As Politico's Jonathan Allen notes in a piece titled "President Obama's over-the-top lobbying push," the White House is frequently criticized for being too hands off when it comes to pushing Congress on legislative priorities. In particular, the administration often seems reluctant to deploy the president himself to convince wavering legislators.

But when it comes to Syria, it's an all-hands-on-deck effort, with Obama pitching in personally. Here's Allen:

Obama and his White House are owning every aspect of this operation. The president himself dropped in — for almost 90 minutes — on Vice President Joe Biden's Sunday night dinner with a group of Senate Republicans. He's expected to appeal directly to Senate Democrats at their Tuesday lunch on Capitol Hill. And he's been making phone calls to individual lawmakers.
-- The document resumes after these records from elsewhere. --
Mo 10.089 3.089 7.222
Mo 7.861 6.948 7.222
Mo 12.316 6.948 7.222
Mo 1.177 0.514 7.931
Mo 5.633 0.514 7.931
Mo 3.405 4.373 7.931
Mo 7.861 4.373 7.931
Mo 3.405 1.802 8.952
Mo 7.861 1.802 8.952
Mo 5.633 5.661 8.952
Mo 10.089 5.661 8.952
Mo 5.633 3.088 9.84
Mo 10.089 3.088 9.84
Mo 7.861 6.947 9.841
Mo 12.317 6.947 9.841
Mo 1.177 0.517 10.788
Mo 5.633 0.517 10.788
Mo 3.405 4.376 10.788
Mo 7.861 4.376 10.788
Mo 3.405 1.804 11.69
Mo 7.861 1.804 11.69
Mo 5.633 5.663 11.69
Mo 10.089 5.663 11.69
Mo 5.633 3.088 12.614
Mo 10.089 3.088 12.614
Mo 7.862 6.947 12.614
Mo 12.317 6.947 12.614
Mo 1.178 0.515 13.509
Mo 5.634 0.515 13.51
Mo 3.406 4.374 13.51
Mo 7.862 4.374 13.51
Mo 3.406 1.8 14.419
Mo 7.862 1.8 14.419
Mo 5.634 5.659 14.419
Mo 10.09 5.659 14.419
Mo 5.635 3.089 15.319
Mo 10.091 3.089 15.32
Mo 7.863 6.948 15.32
Mo 12.318 6.948 15.32
Mo 1.176 0.524 16.22
Mo 5.631 0.524 16.22
Mo 3.404 4.383 16.22
Mo 7.859 4.383 16.22
Mo 3.407 1.802 17.153
Mo 7.862 1.802 17.153
Mo 5.635 5.66 17.153
Mo 10.091 5.66 17.153
Mo 3.266 2.073 22.866
Mo 7.722 2.074 22.866
Mo 5.494 5.932 22.866
Mo 9.95 5.933 22.869
Mo 1.042 0.781 23.794
Mo 5.498 0.783 23.799
Mo 3.271 4.64 23.799
Mo 7.725 4.64 23.799
Mo 5.494 3.359 24.686
Mo 9.95 3.357 24.689
Mo 7.719 7.219 24.69
Mo 12.18 7.219 24.69
Mo 3.266 2.07 25.59
Mo 7.723 2.07 25.59
Mo 5.494 5.93 25.59
Mo 9.95 5.929 25.584
Mo 1.039 0.783 26.507
Mo 5.495 0.782 26.495
Mo 3.266 4.642 26.495
Mo 7.724 4.642 26.496
Mo 5.495 3.356 27.418
Mo 9.951 3.368 27.408
Mo 7.734 7.209 27.409
Mo 12.169 7.209 27.408
Mo 3.268 2.071 28.329
Mo 7.722 2.071 28.329
Mo 5.495 5.928 28.328
Mo 9.951 5.929 28.335
Mo 1.039 0.781 29.202
Mo 5.495 0.78 29.261
Mo 3.265 4.641 29.26
Mo 7.725 4.641 29.26
Mo 9.951 3.321 30.161
Mo 5.495 3.354 30.153
Mo 7.694 7.229 30.16
Mo 12.208 7.229 30.161
Mo 9.951 5.925 31.149
Mo 3.273 2.067 31.153
Mo 7.718 2.067 31.153
Mo 5.495 5.916 31.152
Mn 1.04 0.779 31.837
Mo 5.495 0.776 31.884
Mo 3.264 4.64 31.884
Mo 7.726 4.64 31.884
Mo 5.496 3.348 32.603
Mo 9.951 3.397 32.597
Mo 7.761 7.184 32.598
Mo 12.142 7.184 32.598

A slab (1 Mn and 120 Mo atoms, net moment 4 μB), relaxed in r2SCAN with the first 20 atoms held:
121
Lattice="8.9117 0 0 4.4559 7.7178 0 0 0 39.11" pbc="T T F"
Mo 5.629 3.098 18.113
Mo 10.085 3.098 18.113
Mo 7.857 6.957 18.113
Mo 12.313 6.957 18.113
Mo 1.177 0.522 18.783
Mo 5.633 0.522 18.783
Mo 3.405 4.381 18.783
Mo 7.861 4.381 18.783
Mo 3.335 1.945 20.019
Mo 7.791 1.945 20.019
Mo 5.563 5.804 20.019
Mo 10.019 5.804 20.019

At one point early on Monday afternoon, MSNBC ran a trio of video feeds of National Security Adviser Susan Rice delivering a Syria speech to the New American Foundation, Deputy National Security Adviser Tony Blinken briefing reporters at the White House, and State Department spokeswoman Marie Harf discussing the situation with media in Foggy Bottom. Obama's also used his bully pulpit to try to move a skeptical public. He has spoken to the nation from the Rose Garden, is giving interviews to six television networks on Monday, and will deliver a primetime address from the White House — a tool of public persuasion he's been reluctant to use in the past — on Tuesday night. He has sent out a full complement of administration surrogates, from Vice President Joe Biden to U.N. Rep. Samantha Power, as well as outside validators such as Bob Gates, David Petraeus, and Hillary Clinton — to make the case for military action. …The only similar campaign that anyone can remember from the Obama White House happened on health care in his first term.

It's quite a push for someone who claims he doesn't believe his own credibility is on the line.